Updated: Jul 9, 2021


Rex (Woody Harrelson) and daughter Jeannette (Ella Anderson) try to make the best of things in The Glass Castle (Distributed by Lionsgate)

The Glass Castle is the based on real life story of the Walls family. Dad avoided work if he could and Mom was a (non-working) artist, so the family of six was constantly on the move from town to town, living on the cheap until Dad got fired from his latest job or got them into trouble with the locals. They would then move on to the next town and start over again. This resulted in a challenging childhood for the four children who lived largely without running water and electricity, sometimes went days without food and saw whatever money the family did have get sacrificed to their father’s alcoholism.

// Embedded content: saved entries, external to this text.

DFT results

Crystal, Symmetry, System, Functional, Result, experimental value
PtSO4, C2/c, -, r2SCAN meta-GGA, magnetic moment 0.00 μB/atom, -
NaNb2S4, P2/m, -, DFT-LDA, magnetic moment 0.00 μB/atom, -
LuRh2Sn, Fm-3m, -, r2SCAN meta-GGA, formation energy -0.87 eV/atom, -
Li2MgSn2, I4/mmm, -, r2SCAN meta-GGA, volume 20.5 Å³/atom, -
SrCaTe2O6, P-1, -, r2SCAN meta-GGA, density 4.89 g/cm³; energy above competing phases 67 meV/atom; cohesive energy 4.60 eV/atom, -
Nb4Mo11, I4/m, -, r2SCAN meta-GGA, magnetic moment 0.00 μB/atom, -
MgCdS2, P3m1, -, r2SCAN meta-GGA, density 3.47 g/cm³; cohesive energy 3.40 eV/atom, -
GdMgFeH6, F-43m, -, r2SCAN meta-GGA, formation energy -0.40 eV/atom, -
Ac2BeSnO6, R-3, -, r2SCAN meta-GGA, electronic permittivity by r2SCAN 4.47, -
Rb2AuScI6, Fm-3m, -, r²SCAN+rVV10, "hole mass in the heaviest direction 0.60 mₑ; holes' distance to the next band at their edge 0.00 eV; electrons' least distance to the next band, among the states near their edge 0.64 eV; holes' least distance to the next band, among the states near their edge 0.00 eV", -
TcSeS, F-43m, -, HSE06 hybrid DFT, calculated least direct gap 0.97 eV, -
OsOF4, P212121, -, r²SCAN+rVV10, volume 13.3 Å³/atom, -
GeTe, Pmc21, -, r²SCAN+rVV10, density 6.19 g/cm³; cohesive energy 3.32 eV/atom, "GeTe (R3m): density 6.14 g/cm³, cohesive energy 589 kJ/mol (heats of formation)"
Li2SrNb2O7, I4/mmm, -, "r²SCAN, averaged at 300 K", mean hole mass 2.95 mₑ, -
ZnIn2Se2S2, C2, -, vdW-DF-cx, formation energy -0.59 eV/atom, -
ZrSiTe, P4/nmm, -, "r²SCAN, from the optical spectrum", plasma energy of the free electrons 3.49 eV, -
ReSi7, P-43m, -, r2SCAN meta-GGA, density 3.89 g/cm³; energy above competing phases 512 meV/atom; cohesive energy 4.66 eV/atom; states at Fermi level 0.30 per eV per atom, -
SrPd3Sb, P4mm, -, r2SCAN meta-GGA, volume 21.9 Å³/atom, -
antifluorite Li2S, Fm-3m, -, r²SCAN+rVV10, formation energy -1.51 eV/atom, formation enthalpy -445.6 kJ/mol
ScNb3In2C2, P3m1, -, r2SCAN meta-GGA, magnetic moment 0.00 μB/atom, -
ThRu2Sn2, I4/mmm, element: Sn, "PBEsol, harmonic", "lowest optical phonon at Γ (negative if imaginary) by PBEsol 36 cm⁻¹; highest phonon at Γ without the LO shift by PBEsol 263 cm⁻¹; lowest phonon among the waves that double the cell (negative if imaginary) by PBEsol -38 cm⁻¹; most imaginary phonon (negative, or 0 if there is none) by PBEsol -38 cm⁻¹; top of the phonon spectrum by PBEsol 266 cm⁻¹", -
SrPt2Zn2, I4/mmm, -, "phonons alone in r²SCAN, at 300 K", mean free path of electrons at 300 K in r2SCAN 13.9 nm, -
Y2CCl3, C2/m, -, r²SCAN+D4, density 3.39 g/cm³; energy above competing phases 43 meV/atom, -
Pa2SnO6, P-31m, -, r²SCAN+rVV10, electron effective mass 3.46 m_e, -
When tetragonal YFe₂P₂ (space group I4/mmm) is calculated with r2SCAN+rVV10, the cell volume per atom is 13.6 Å^3/atom.

When MgScCu3Ag (space group R3m) is calculated with r2SCAN+SOC, the average DOS within approximately ±0.2 eV of the Fermi level is 0.509 states/eV per atom.

When tetragonal Nb₂Ru (space group I4/mmm) is calculated with PET-OMAD-S (machine-learned potential), the modulus of rigidity (Hill average) is 56.14 GPa, the VRH Young's modulus is 154.4 GPa, the elastic stiffness constant C11 is 270.9 GPa, the elastic stiffness constant C12 is 201.4 GPa, the elastic stiffness constant C13 is 153.5 GPa and the elastic stiffness constant C33 is 296.7 GPa.

We ran r²SCAN on CaPd2AsP3 (space group Imm2) (+1.2% biaxial strain in the (001) plane) (remark: without LO-TO splitting) and found that its highest-frequency Γ mode without LO–TO splitting is 491 1/cm.

When orthorhombic RbLiHgTe₂ (space group Cmme) is calculated with GGA-PBEsol, the computed band gap is 1.38 eV.

When rhombohedral GaAl₃N₃As (space group R3m) is calculated with GGA-PBEsol, the average DOS within approximately ±0.2 eV of the Fermi level is 0.167 states/eV per atom.

We ran HSE on Zr3B4 (space group Immm) and found that its cell volume per atom is 12.0 Å^3/atom.

When Sr4BrCl7 (space group Pm) is calculated with GGA-PBEsol, the average high-frequency dielectric constant is 2.890 and the n∞ (orientational average) is 1.700.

Computed values

[PBE+D3(BJ)] SSeZr (#12), uniaxially strained by +1.5% along [010], zero transverse strain: lowest zone-center optical phonon frequency (negative if imaginary) = 64.96 1/cm
[LDA] F10HfPb3 (#47): calculated minimum direct band gap = 3.270 eV
[PBEsol] O8Si3Ti (#160), uniaxial [1-100] strain of -3%: ⟨ε⊥⟩ = 1.039 %
[HSE06@PBE] GeO6Si2 (#21), ε_biax = +1% in the (001) plane: calculated minimum direct band gap = 6.775 eV
[SevenNet-0+D3(BJ) (machine-learned potential)] ordered In1.5Ga0.5O3 (#155): energy relative to the ordered R3 structure = 17.50 meV atom⁻¹
[mBJ] CdZn2S3 (P3m1), +1.6% biaxial strain in the (0001) plane, other dimensions held: calculated band gap = 3.00 eV
[optB88-vdW] ordered MoSe0.5Te1.5 (#156), uniaxial [0001] strain of -2%: calculated minimum direct band gap = 0.775 eV
[PBEsol] ordered Sc0.5In0.25Ga0.25N (#11), ε_biax = -1.6% in the (001) plane: energy difference ΔE with respect to the unstrained lattice = 8.324 meV atom⁻¹, mean biaxial stress (tension positive) = -7.693 GPa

| Formula | Symmetry | System | Method | Remark | Result | measured |
|---|---|---|---|---|---|---|
| Ta4N5 | I4/m | (001) surface | r2SCAN+rVV10 | - | work function φ 2.98 eV | - |
| HF assisted by trifluoroacetic acid at T = 260 °C and P = 10000 Pa | - | - | B3LYP-D3(BJ) saddle energies with OrbMol vibrations in Eyring rates | the pressure is the additive's, beside 1,000 Pa of HF | ratio of additive-assisted to total nitride etch rate 0.97; log₁₀ of the nitride etch rate (ER) in nanometers per minute -1.24; log₁₀ of the nitride selectivity S_nitride 4.24 | - |
| tetragonal ZrCu₄Al₈ | I4/mmm, no. 139 | - | r2SCAN meta-GGA | - | ρ_calc 4.96 g/cm3; signed distance to the hull of all other phases (positive above) 35 meV/atom; cohesive energy 4.14 eV atom⁻¹; DOS at EF 0.27 per eV per atom | - |
| ZnAl2S4 | P21 | P on S's site | the study of a defect (r2SCAN, against HSE06's band edges, with one trapped carrier's self-interaction removed) | - | formation energy of the defect with the Fermi level at mid-gap, under growth conditions that favour it 0.25 eV | - |
| cubic IrGaSn | F4̄3m, no. 216 | - | DFT (PBEsol) | - | net magnetic moment μ 0.00 μB per atom | - |
| sodalite-type Ca₄Al₆O₁₃ | - | - | r2SCAN meta-GGA | - | atomic volume 14.8 Å3/atom | volume = 15.12 Å³/atom (diffraction) |
| hexagonal YNiIn (112̄1) surface | P6̄2m, no. 189 | - | RPBE | on the YNi side of (11−21), nearest to Ni | DFT-RPBE energy of side-by-side N₂ dissociation products -0.36 eV | - |
| orthorhombic Rb₂CdO₂ | Pbcn, no. 60 | - | r2SCAN meta-GGA | - | net magnetic moment μ 0.00 μB per atom | - |
| PrMg2 | Fd-3m | interstitial H | DFT (PBE) | 4f moments left out | Eb of one added H atom 0.40 eV; relaxation volume of one H interstitial 3.4 Å3; ΔM_tot of the cell on adding one H atom 0.00 μB | - |
| SnS with 10^20.2 sodium dopant atoms per cubic centimetre, synthesized at 700 °C with the anion share set to 1 | - | - | VASP (PBEsol with hybrid band edges) | - | log₁₀ of the valence-band hole concentration in cm⁻³ 20.22; log10 of the solid solubility limit in atoms/cm³ 20.55; supersaturation (μ − μ_sat) -0.180 eV | - |
| orthorhombic Gd₃Ni | Cmcm, no. 63 | - | r2SCAN meta-GGA | - | ρ_calc 8.04 g/cm3; signed distance to the hull of all other phases (positive above) -6 meV/atom; cohesive energy 4.35 eV atom⁻¹; DOS at EF 0.82 per eV per atom | - |
| cubic Y₃ScO₆ | Ia3̄, no. 206 | - | r2SCAN meta-GGA | - | energy gain upon hole self-trapping 0.50 eV; depth of the in-gap state of the self-trapped hole 1.48 eV | - |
{"formula": "strained AlIn3Sb4 with ε = +1.6%", "xc": "golden rule with model ε(q) on k·p from HSE with spin-orbit coupling, exact exchange interpolated by composition", "base-10 logarithm of the direct electron Auger coefficient [cm⁶/s]": -28.86}
{"formula": "orthorhombic iridium monosilicide", "case": "(011) surface", "xc": "learned potential, on a structure that it relaxed and DFT didn't", "H adsorption energy from a machine-learned potential (geometry optimized with that potential, not DFT) [eV]": -0.49, "O adsorption energy from a machine-learned potential (geometry optimized with that potential, not DFT) [eV]": 0.37, "E_ads(H) − E_ads(O) from an MLIP (MLIP-relaxed structure, no DFT relaxation) [eV]": -0.86}
{"formula": "LaRhSi3", "sg": "I4mm", "xc": "r2SCAN", "V/N [A^3/atom]": 18.0}
{"formula": "ThAuSi", "sg": "P-6m2", "case": "(10-11) surface", "xc": "r2SCAN+rVV10", "surface energy γ [J m⁻²]": 1.48}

The Glass Castle (117 minutes, plus four more minutes of footage of the actual Walls family at the start of the end credits), based on a 2005 memoir of the same name by daughter Jeannette Walls, is a sometimes harrowing, sometimes nostalgic look back at this life and the effect it had on the (now grown-up) children. The film is told in flashbacks as an adult Jeannette, now a writer for the New York Times engaged to a successful financial advisor (played by Max Greenfield from Fox’s New Girl, who is unfortunately not given much more than clichés to work with), looks back on her unorthodox upbringing, mainly focusing on her complicated relationship with her father (Woody Harrelson).

The film’s tone is very uneven. Sometimes it is a nostalgic look at unpredictable, but loving, parents. At others, it is the harrowing account of four children who sometimes had to parent themselves because their father was too drunk and their mother either would not or could not stand up to him (there are several moments where third oldest child Jeannette takes care of her siblings and her parents).

The mother, Rose Mary (played by an underutilized Naomi Watts) does not seem particularly interested in being a mother. Her painting is her biggest priority. The father, Rex, veers wildly between loving and cruel. When he is sober, he is kind, but selfish. When he is drunk, he is cruel and self-pitying (there are some effective scenes where young Jeannette (a very good Ella Anderson) begs him to stop drinking so the family will have enough money for food). The grown-up Walls children appear to remember their father (he died in 1994) based only on the good times. That is understandable but, based only on this film, it was hard for me to do that.

Adult Jeannette (Brie Larson)

The flashback sequences, carried by Harrelson and Anderson are the best parts of the film. The present day story does not work quite as well. Despite the very talented Brie Larson (a Best Actress Oscar winner in 2016 for Room) starring as adult Jeannette, those scenes don’t have the dramatic heft that they should. The whole subplot about her being scared to tell her parents she’s getting married feels like it belongs in a different movie. The point about the Walls parents (especially Rex) having very specific, unshakable beliefs that they tried to pass on to their kids was made effectively enough in the flashback scenes. But it feels beaten into the ground here.

I’m pretty sure adult Jeannette is rebelling against her parents, but I’m not sure if that is supposed to be a positive or a negative. The film seems to want to have it both ways. Harrelson is good at playing a difficult man who maybe could have been a great father under better circumstances. But at times it felt like the movie was saying he was a great father and that was hard for me to believe based on the evidence presented.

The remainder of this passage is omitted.